As the humanitarian crisis threatens to turn into famine in the Gaza Strip, US President Joe Biden said on Monday he was “hopeful” of a ceasefire declaration next week.
In the meantime, negotiations between Qatar, Egypt, the US, continue. “I hope that by next Monday, we will have a ceasefire,” the US president told reporters last night in New York. “My national security adviser (sr. Jake Sullivan) tells me we’re close, but we’re not done yet,” he explained.
“The trend is positive,” an Israeli official told the Ynet news website, the digital version of the Gedot Aharonot newspaper, on condition of anonymity.
Tamim bin Hamad al-Thani, the emir of Qatar, a country at the center of the negotiation — and which hosts the leadership of Hamas on its soil — begins today a two-day official visit to Paris, the French presidency announced.

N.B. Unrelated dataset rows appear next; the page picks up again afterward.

Relaxed structures: Cd2Zn3S3Te2

The amount of In in Cd2Zn3S3Te2 was varied, by putting it in place of one Cd atom (next to 1 S and 3 Te) in cells of 30 and 20 atoms. In each cell the atoms and the lattice relaxed.

In substituting for Cd (next to 1 S and 3 Te) in Cd2Zn3S3Te2 (R3m), 16.7% In, relaxed in PBE:
30
Lattice="6.2835 -3.6278 0.0038 6.2805 3.6226 0.0019 -2.0866 1.2047 17.3902" pbc="T T T"
S 4.19 -0.002 2.52
S 8.377 -0.004 2.511
S 6.282 3.62 2.52
Zn 4.189 -2.419 3.116
Zn 2.094 1.208 3.115
Zn 6.285 1.204 3.126
Te 4.182 -2.414 5.819
Te 2.086 1.211 5.817
Te 6.277 1.208 5.838
Zn 2.096 -1.202 6.796
Zn 6.277 -1.216 6.798
Zn 4.174 2.423 6.788
Te 6.289 -1.256 9.494
Te 2.137 -1.192 9.493
Te 4.145 2.439 9.48
Cd 4.194 -2.422 10.933
Cd 2.099 1.204 10.931
In 6.273 1.211 10.852
S 2.11 1.2 13.446
S 10.484 1.193 13.45
S 6.3 1.195 13.472
Zn 0.016 0.005 14.112
Zn 4.191 -0.018 14.114
Zn 8.402 -0.019 14.119
S 0.012 0.001 16.464
S 4.193 -0.012 16.466
S 8.389 -0.011 16.47
Cd 2.107 1.204 17.34
Cd 6.288 1.202 17.321
Cd 10.479 1.195 17.343

In substituting for Cd (next to 1 S and 3 Te) in Cd2Zn3S3Te2 (R3m), 25% In, spin-polarized, relaxed in PBE:
20
Lattice="-4.1742 0 0 2.0871 -3.6149 0 -2.0871 -1.205 35.1247" pbc="T T T"
S -2.087 -3.615 2.4
Zn 0 -2.41 3.014
Te 0 -2.41 5.718
Zn -2.087 -1.205 6.693
Te -2.087 -1.205 9.403
In 0 -2.41 11.025
S 0 -2.41 13.758
Zn -2.087 -3.615 14.437
S -2.087 -3.615 16.778
Cd -4.174 -2.41 17.654
S -4.174 -2.41 20.218
Zn -2.087 -1.205 20.867
Te -2.087 -1.205 23.539
Zn -2.087 -3.615 24.537
Te -2.087 -3.615 27.186
Cd -2.087 -1.205 28.536
S -2.087 -1.205 31.079
Zn -4.174 -2.41 31.724
S -4.174 -2.41 34.085
Cd -2.087 -1.205 34.941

However, Israeli Prime Minister Benjamin Netanyahu reiterated on Sunday that his army would very soon launch a ground offensive against Hamas in Rafah, which he said would allow “total victory” within “a few weeks”. Even if a truce is declared, the attack will not “stop”, he explained.
Israel’s military has presented Netanyahu’s wartime government with a plan to forcibly evict civilians from “hostile zones” in the Gaza Strip, without saying where they intend to take the evacuees.